Photo: Bureau of labour Statistics
As the map below (also from the study) shows, manufacturing jobs are overwhelmingly concentrated in the middle of the country, not just in the industrial Midwest but in adjacent parts of the Sun Belt, especially along Interstate 75 in the states of Kentucky down to Georgia, forming a southern industrial heartland. There are only a few red spots in the West.
Photo: Bureau of labour Statistics
4. Manufacturing does not translate into local economic growth and development: While many continue to pin their hopes on manufacturing revival, the Cleveland Fed study finds that the counties with high concentrations of manufacturing activity experienced low rates of economic growth over the past decade. According to the report:
Since 2000, this set of high-manufacturing-share counties has usually experienced lower employment growth than the rest of the counties in the United States. This was particularly true during the recent recession, when employment losses reached almost 6 per cent per year in these counties compared to a peak employment loss of only 3.7 per cent per year in the rest of the country.
The study finds that while high-manufacturing share counties did rebound during the economic recovery, in the “last year or two employment growth has been roughly the same in the high-manufacturing-share counties as it has been in the rest of the country.”
Photo: Bureau of labour Statistics
The chart above from the report makes this abundantly clear, comparing the trend in employment growth for high-manufacturing counties compared to all other counties. Employment in high-manufacturing counties experienced a five per cent decline, employment in the rest of the nation’s counties increased by five per cent “revealing a stark divergence,” according the report.
The findings from the Cleveland Fed’s report are in line with two related studies by Bill Testa of the Chicago Fed, which found the heavy concentration of manufacturing in the Midwest actually hindered the economic development of its cities and metros (I wrote about this study last year on Cities). Testa’s detailed research concluded that “even after accounting for the influence of educational attainment, a historical manufacturing orientation tended to depress subsequent growth” – an effect which was felt for the better part of two decades. As Cities contributor Micheline Maynard pointed out last year, betting on manufacturing’s revival is likely to be a “big economic miscalculation” for Midwest cities, ultimately doing “more harm than good.”

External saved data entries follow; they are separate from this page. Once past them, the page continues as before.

Ba2ZnN2 (001) (I4/mmm) deposited on thorium oxytelluride (001) (P4/nmm) by r2SCAN+rVV10 with HSE06 band edges => valence band discontinuity ΔEv (positive if higher in Ba2ZnN2) 0.44 eV, conduction band discontinuity ΔEc (positive if higher in Ba2ZnN2) 1.08 eV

Computed values

Compound & Symmetry & measured & Theory & Result \\
\hline
KTlAu$_{2}$I$_{4}$ & #97 & - & r2SCAN+rVV10 & magnetic moment 0.0 μB/atom \\
Cs2PdBr6 & I4/mmm & - & HSE06 & calculated least direct gap 1.29 eV \\
Co$_{9}$H & #139 & - & r2SCAN & density 8.82 g/cm³; cohesive energy 4.45 eV/atom; states at Fermi level 0.638 per eV per atom \\
SrBr$_{2}$ & #12 & SrBr2 (P4/n): formation enthalpy = -171 kcal/mol (298 K) & r2SCAN & formation energy -2.4 eV/atom \\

NbTa2NiN4 (Pnnm), double counting: fixed, bands: r2scan, kelvin: 600; r²SCAN+DMFT at 600 K with a fixed double counting, paramagnetic; paramagnetic DMFT band gap 0.0 eV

President Obama should know better. It’s time for our leaders to stop looking backward, trying to breathe life back into an economy that no longer exists, and develop an economic and job’s strategy for the one that actually exists and will shape our future.
When all is said and done, it’s not manufacturing that drives economic growth and creates new jobs, but innovation, creativity and talent. The big job generators for the past several decades and for the foreseeable future remain high-skill, high-pay knowledge jobs and low-pay, low-skill service jobs. We need to leverage and deepen the former, investing in the knowledge, technology and skill that drive innovation and economic growth. At the same time, we need to transform the more than 60 million low-wage service jobs into good family-supporting jobs like manufacturing jobs used to be.
That’s the State of the Union we’re still waiting to hear.